After roughly 10 years of planning, Bruceville-Eddy is finally starting work on a multimillion-dollar project for a new city center that’s scheduled to be built within the next year.
The city has suffered since construction on I-35 began a few years ago, but Monday some of the businesses and residents in the community celebrated as the city broke ground on the new project. Now councilman Halbert Wilcox said Bruceville-Eddy is on the road to new development.
“We're going to have to bank here for the first time in 70-something years, we’re also going to have a brand new city hall here,” Wilcox said.
And for the first time ever, the city will finally build a water sewage system after the U-S department of agriculture donated 11-million dollars to fund it. It’s something the city has been longing for since it was established in 1974.
“Everything is all on septic systems, everybody has a septic tank,” Halbert said.
The expected upgrades come after many people in the area complained about the negative impact highway construction had on the community.

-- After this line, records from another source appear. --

Machine-learning estimates for known or invented materials:

With ML-r2SCAN+rVV10 with HSE06 band edges, we obtain for Re(0001)/CaTiO3(001) a Schottky barrier height for electrons of 0.17 eV.

Calculations on Ga(010)/CuAlO2(01−12) with ML-r2SCAN+rVV10 with HSE06 band edges yield a Schottky barrier height for electrons of 1.73 eV.

Calculations on Cu(111)/CeO2(111) with ML-r2SCAN+rVV10 with HSE06 band edges yield a Schottky barrier height for electrons of 0.80 eV.

With ML-r2SCAN+rVV10 with HSE06 band edges, we obtain for Au(001)/Hf-terminated SrHfO3(101) a Schottky barrier height for electrons of 3.12 eV.

With ML-r2SCAN+rVV10 with HSE06 band edges, we obtain for Cu3Au(111) on HfO2(111) (baddeleyite structure) a Schottky barrier height for electrons of 1.92 eV.

With ML-r2SCAN+rVV10 with HSE06 band edges, we obtain for Pt(111) on C(111) (diamond structure) a Schottky barrier height for electrons of 3.94 eV.

With ML-r2SCAN+rVV10 with HSE06 band edges, we obtain for Os(0001) on Y2Si2O7(110) (thortveitite structure) a Schottky barrier height for electrons of 2.64 eV.

With ML-r2SCAN+rVV10 with HSE06 band edges, we obtain for Sb(0001)/LaPO4(001) a Schottky barrier height for electrons of 3.46 eV.

With ML-r2SCAN+rVV10 with HSE06 band edges, we obtain for Al3Sc(111)/baddeleyite-structured HfO2(111) a Schottky barrier height for electrons of 1.39 eV.

With ML-r2SCAN+rVV10 with HSE06 band edges, we obtain for Na(110)/Zr-terminated SrZrO3(101) a Schottky barrier height for electrons of 0.54 eV.

With ML-r2SCAN+rVV10 with HSE06 band edges, we obtain for Nb(110) on ZnTiO3(10−14) (ilmenite structure) a Schottky barrier height for electrons of 0.99 eV.

Calculations on Cu3Au(111) on NaTaO3(010) (orthorhombic perovskite structure) with ML-r2SCAN+rVV10 with HSE06 band edges yield a Schottky barrier height for electrons of 0.69 eV.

GaSb/Al0.1875Ga0.8125As on AlAs0.9375Sb0.0625(110)
functional: ML-HSE06 with spin–orbit coupling
remark: this method failed a lab check
hole barrier from the first layer into the second: 1.23 eV

SiBaOx glass (Si:Ba = 52:48)
functional: ML-DFT (r2SCAN)
remark: a learned potential made the glass
static dielectric constant: 10.4

orthorhombic CoInNiO4 (space group No. 74)
functional: ML-r2SCAN+U
hole mass: 2.47 m_e

triclinic ordered Na0.5Li0.5TaMoO6 (space group No. 1)
functional: ML-DFT (r2SCAN)
electronic permittivity by r2SCAN: 4.66

Ti2NbCu3 (space group Im-3m), (111) surface
functional: ML-DFT-PBEsol
work function: 3.95 eV

WB2/GaAs(110) metal-semiconductor junction
functional: ML-r2SCAN with HSE06 band edges
remark: this method failed a lab check
electron barrier: 0.41 eV

KNpH2Br8 (space group P-1)
functional: ML-r2SCAN+rVV10
hole mass: 9.0 m_e

Ra2Na6Y2Co4WO17 (space group Cc), (010) surface, from the bulk band edges
functional: ML-DFT (r2SCAN)
ionization energy: 4.15 eV

trigonal NaNbO8Sc2Sr2 (space group No. 154)
functional: ML-hybrid DFT (HSE06)
estimated band gap: 4.51 eV

ClF5 (space group Cmc21), (201) surface
functional: ML-DFT (r2SCAN)
surface energy: 0.03 J/m²

trigonal O6Ti2Zr (space group No. 162)
functional: ML-B3LYP
remark: without LO-TO splitting
highest zone-center phonon: 749 cm⁻¹

triclinic Ga7Mn8O16Zn (space group No. 1)
functional: ML-DFT (r2SCAN)
bulk modulus: 89 GPa

trigonal Cl6GaMgSc (space group No. 163)
functional: ML-r2SCAN+rVV10
electron effective mass: 3.8 electron masses

tetragonal LiSe2Sm (space group No. 141)
functional: ML-r2SCAN+rVV10
shear modulus: 30.2 GPa

orthorhombic Al12In3Ni9Re (space group No. 28)
functional: ML-DFT (r2SCAN)
plasma frequency: 3.62 eV

Te–Se glass (11 at.% Te and 89 at.% Se)
functional: ML-r2SCAN with HSE06's shift
remark: a learned potential made the glass; this method failed a lab check
estimated Tauc gap: 1.23 eV

Y7Cu6 (space group R-3), (02-21) surface
functional: ML-DFT-PBEsol
surface energy: 1.22 J/m²

amorphous Ge20S51Se29
functional: ML-r2SCAN+D3
remark: a learned potential made the glass
formation energy: -0.11 eV/atom

Li-doped Rh at 550 K
functional: ML-DFT (r2SCAN)
free energy of segregation to grain boundaries: -0.28 eV

HfAlSiTiOx glass (Hf:Al:Si:Ti = 37:26:19:18)
functional: ML-r2SCAN+rVV10
remark: a learned potential made the glass
formation energy: -3.37 eV/atom

orthorhombic InNi2Sn (space group No. 25)
functional: ML-DFT (r2SCAN)
plasma frequency: 5.87 eV

monoclinic Na3PuSc2Se6 (space group No. 12)
functional: ML-DFT (r2SCAN)
estimated band gap: 0.88 eV

amorphous Ga12S65Se23
functional: ML-hybrid DFT (HSE06)
remark: a learned potential made the glass
estimated gap without tail states: 2.26 eV

Nb2Mo3O14 (space group Imm2), (110) surface
functional: ML-DFT (r2SCAN)
surface energy: 0.59 J/m²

Neural-network predictions for real and hypothetical materials:

| formula | space group | method | linear spin-splitting coefficient of the conduction band [eV Å] |
|---|---|---|---|
| strontium gallium aluminum oxide Sr2GaAlO5 | Cmc2_1 | ML-r2SCAN with spin–orbit coupling | 0.069 |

Output of a DFT surrogate for materials that may not exist (not simulated directly).

## Ca1 S2 Sn2 (space group P-3m1)
ML-r2SCAN+rVV10 results
remark: without LO-TO splitting
highest-frequency Γ mode without LO–TO splitting: 297 1/cm

## Hg3 Sb1 Sr4 (space group Pc)
ML-r²SCAN results
remark: without LO-TO splitting
highest-frequency Γ mode without LO–TO splitting: 136 1/cm

## Na3Al3Sb4 (space group I-43d)
ML-r2SCAN+rVV10 results
remark: without LO-TO splitting
highest-frequency Γ mode without LO–TO splitting: 330 1/cm

## Ba6 Ca4 Cu15 O25 (space group Cm)
ML-PBEsol+U results
remark: without LO-TO splitting
highest-frequency Γ mode without LO–TO splitting: 640 1/cm

## MgAuInSe3 (space group I-42m)
ML-r2SCAN+rVV10 results
remark: without LO-TO splitting
highest-frequency Γ mode without LO–TO splitting: 291 1/cm

## Cs3 In6 N3 O20 (space group P-1)
ML-r²SCAN results
remark: without LO-TO splitting
highest-frequency Γ mode without LO–TO splitting: 1384 1/cm

## B7 Bi1 H8 O16 (space group Pmm2)
ML-r²SCAN results
remark: without LO-TO splitting
highest-frequency Γ mode without LO–TO splitting: 3641 1/cm

## O13 Os1 Ti5 (space group P2_1/c)
ML-HSE results
remark: without LO-TO splitting
highest-frequency Γ mode without LO–TO splitting: 879 1/cm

orthorhombic calcium scandate (CaSc2O4) (Pnma, No. 62), O vacancy diffusion, ion charge: -2, path: the easiest by ML-r2SCAN on a learned potential's paths -> E_mig 0.72 eV
tetragonal stannic oxide (SnO2) (P4_2/mnm, No. 136), diffusion of interstitial O, path: the easiest by ML-HSE06 on a learned potential's paths -> E_mig 0.89 eV
rhombohedral antimony triselenide (Sb2Se3) (R-3m, No. 166), diffusion of interstitial Sb, ion charge: 3, path: the easiest by ML-r2SCAN+rVV10 on a learned potential's paths -> E_mig 0.59 eV
Y3Si2O8Cl (C2/c), Cl migration by the interstitial mechanism, charge: -1, path: the easiest by ML-HSE06 on a learned potential's paths -> E_mig 0.25 eV
rhombohedral magnesium orthosilicate (Mg2SiO4) (R-3, No. 148), Si vacancy diffusion, ion charge: 2, path: the easiest by ML-r2SCAN on a learned potential's paths -> E_mig 1.91 eV
AgMg2InS4 (I-42m), Ag migration by the interstitial mechanism, charge: 1, path: the easiest by ML-r2SCAN on a learned potential's paths -> E_mig 0.25 eV
cubic Ba2RuTiO6 (Fm-3m, No. 225), O vacancy diffusion, ion charge: -2, path: the easiest by ML-r2SCAN on a learned potential's paths -> E_mig 1.55 eV
hexagonal Y3NiAlS7 (P6_3, No. 173), Ni vacancy diffusion, ion charge: 2, path: the easiest by ML-HSE06 on a learned potential's paths -> E_mig 0.95 eV
cubic ordered Ga0.875Al0.125Sb (F-43m, No. 216), diffusion of interstitial Al, ion charge: 3, path: the easiest by ML-r2SCAN on a learned potential's paths -> E_mig 0.77 eV
trigonal ordered Sc0.5Al0.5N (P3m1, No. 156), Al vacancy diffusion, ion charge: 3, path: the easiest by ML-HSE06 on a learned potential's paths -> E_mig 2.21 eV
tetragonal NiRh (P4/mmm, No. 123), Rh vacancy diffusion, path: the easiest by ML-r2SCAN on a learned potential's paths -> E_mig 1.52 eV
YVO4 (I41/a), Y migration by the vacancy mechanism, charge: 3, path: the easiest by ML-r2SCAN on a learned potential's paths -> E_mig 2.88 eV
tetragonal Nd10S19 (P4_2/n, No. 86), diffusion of interstitial Nd, ion charge: 2, path: the easiest by ML-r2SCAN on a learned potential's paths -> E_mig 1.56 eV
orthorhombic MgFeSnO4 (Imma, No. 74), Fe vacancy diffusion, ion charge: 2, path: the easiest by ML-HSE06 on a learned potential's paths -> E_mig 0.92 eV
triclinic Rb2Ca2Si3O9 (P-1, No. 2), Si vacancy diffusion, ion charge: -1, path: the easiest by ML-r2SCAN on a learned potential's paths -> E_mig 1.75 eV
triclinic Mg2Zn5Ge3O13 (P-1, No. 2), Zn vacancy diffusion, ion charge: 2, path: the easiest by ML-r2SCAN on a learned potential's paths -> E_mig 0.92 eV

{"compound": "Co4In7Sr", "space_group": "Pmm2", "system": "(121) face", "method": "ML-r2SCAN", "work function [eV]": 4.0}
{"compound": "CuS (copper(II) sulfide)", "space_group": "P63/m", "system": "V_S×, S-rich", "method": "ML-r²SCAN+D4", "defect formation energy [eV]": 1.5}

Sr2CaAl9 [P21] was studied in ML-r²SCAN, where its reflectance (λ = 633 nm) equals 63.3 %.

Within ML-r²SCAN, Dy3Cu4Ge2 [Ama2] is found to have a reflectance (λ = 633 nm) of 51.3 %.

Within ML-r²SCAN, Fe4Co5Sn3F6 [Fm-3m] is found to have a reflectance (λ = 633 nm) of 48.2 %.

La3MgCo [Pm-3m] was studied in ML-r²SCAN, where its reflectance (λ = 633 nm) equals 58.8 %.

SrPt2Ge2 [I4/mmm] was studied in ML-r²SCAN, where its reflectance (λ = 633 nm) equals 58.5 %.

Within ML-r²SCAN, Y4Zn2In5 [P2/m] is found to have a reflectance (λ = 633 nm) of 51.7 %.

Within ML-r²SCAN, Y2MgAu4Zn3 [F-43m] is found to have a reflectance (λ = 633 nm) of 75.9 %.

Cu4GaLi [C2/m] was studied in ML-r²SCAN, where its reflectance (λ = 633 nm) equals 84.3 %.

Sb2S [C2/m] was studied in ML-r2SCAN+rVV10, where its reflectance (λ = 633 nm) equals 56.8 %.

Ti2NbGeC [Cmcm] was studied in ML-r²SCAN, where its reflectance (λ = 633 nm) equals 50.7 %.

La3GaP4 [Pmc21] was studied in ML-r2SCAN+rVV10, where its reflectance (λ = 633 nm) equals 36.2 %.

Ca2Zr4Al6Cu4Rh4Au [Amm2] was studied in ML-r²SCAN, where its reflectance (λ = 633 nm) equals 55.2 %.

Ti2Ba3Si4 [Cmce] was studied in ML-r²SCAN, where its reflectance (λ = 633 nm) equals 43.7 %.

Within ML-r2SCAN+rVV10, Y6SnGa2Te3 [Pm-3m] is found to have a reflectance (λ = 633 nm) of 39.3 %.

BaW4Te12 [Im-3] was studied in ML-r2SCAN+rVV10, where its reflectance (λ = 633 nm) equals 40.3 %.

Mg4Pd3Ni2 [C2/m] was studied in ML-r²SCAN, where its reflectance (λ = 633 nm) equals 63.7 %.

Within ML-r2SCAN+rVV10, Gd4Dy4Sb2Se3S3 [P1] is found to have a reflectance (λ = 633 nm) of 26.3 %.

Yb2NiGe6 [Amm2] was studied in ML-r²SCAN, where its reflectance (λ = 633 nm) equals 59.7 %.

Within ML-r²SCAN, CrCo3Ni12 [P4/mmm] is found to have a reflectance (λ = 633 nm) of 68.7 %.

Ca6Sb3TeS2 [C2/m] was studied in ML-r2SCAN+rVV10, where its reflectance (λ = 633 nm) equals 27.9 %.

Si5Sb10Mo6 [P4/mbm] was studied in ML-r²SCAN, where its reflectance (λ = 633 nm) equals 50.4 %.

Within ML-r²SCAN, SbFePt6 [P4/mmm] is found to have a reflectance (λ = 633 nm) of 62.4 %.

Within ML-r²SCAN, BaNdNi2In4 [C2/m] is found to have a reflectance (λ = 633 nm) of 51.8 %.

LaZn3Ag9 [C2/m] was studied in ML-r²SCAN, where its reflectance (λ = 633 nm) equals 76.4 %.

Y3Mg9Co12Ir [I4mm] was studied in ML-r²SCAN, where its reflectance (λ = 633 nm) equals 58.7 %.

MnRhSn2 [Pnnm] was studied in ML-r²SCAN, where its reflectance (λ = 633 nm) equals 53.5 %.

Sr8Ca4MgZr2Ge9 [Cm] was studied in ML-r²SCAN, where its reflectance (λ = 633 nm) equals 45.1 %.

Within ML-r²SCAN, Hf3Zn3GaNi8Rh8C [I-42d] is found to have a reflectance (λ = 633 nm) of 58.7 %.

Ga2Ni2Sb2Pd3 [P-31m] was studied in ML-r2SCAN+rVV10, where its reflectance (λ = 633 nm) equals 56.7 %.

Y3Ni3Zn [Cmcm] was studied in ML-r²SCAN, where its reflectance (λ = 633 nm) equals 56.5 %.

Mg2Zn [Fd-3m] was studied in ML-r²SCAN, where its reflectance (λ = 633 nm) equals 86.0 %.

Ni9PdGe2 [C2/m] was studied in ML-r²SCAN, where its reflectance (λ = 633 nm) equals 66.8 %.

“Construction of I-35 did greatly affect us, not only our quality of life, but we had businesses not here anymore,” Gary Lucas said.
Another councilman, Jason Dean, said the highway needed improvements but it really put some city businesses in a bind.
“The expansion of I-35 was a necessary evil I mean it had to happen we all travel 35 we knew it needed to happen,” Dean said.
Chris Grider is the owner of Kissing Tree Vineyards, a local winery in the downtown area. He claims it had the opposite effect on his establishment.
“It actually almost seems to have kind of increased traffic here,” Grider said.
And even though the customers kept coming, Grider said he's still looking forward to seeing more new people in the community. Others are hopeful the new development will bring a new gas station in town so people in the community no longer have to make a 14-miles round trip to fill up their tanks.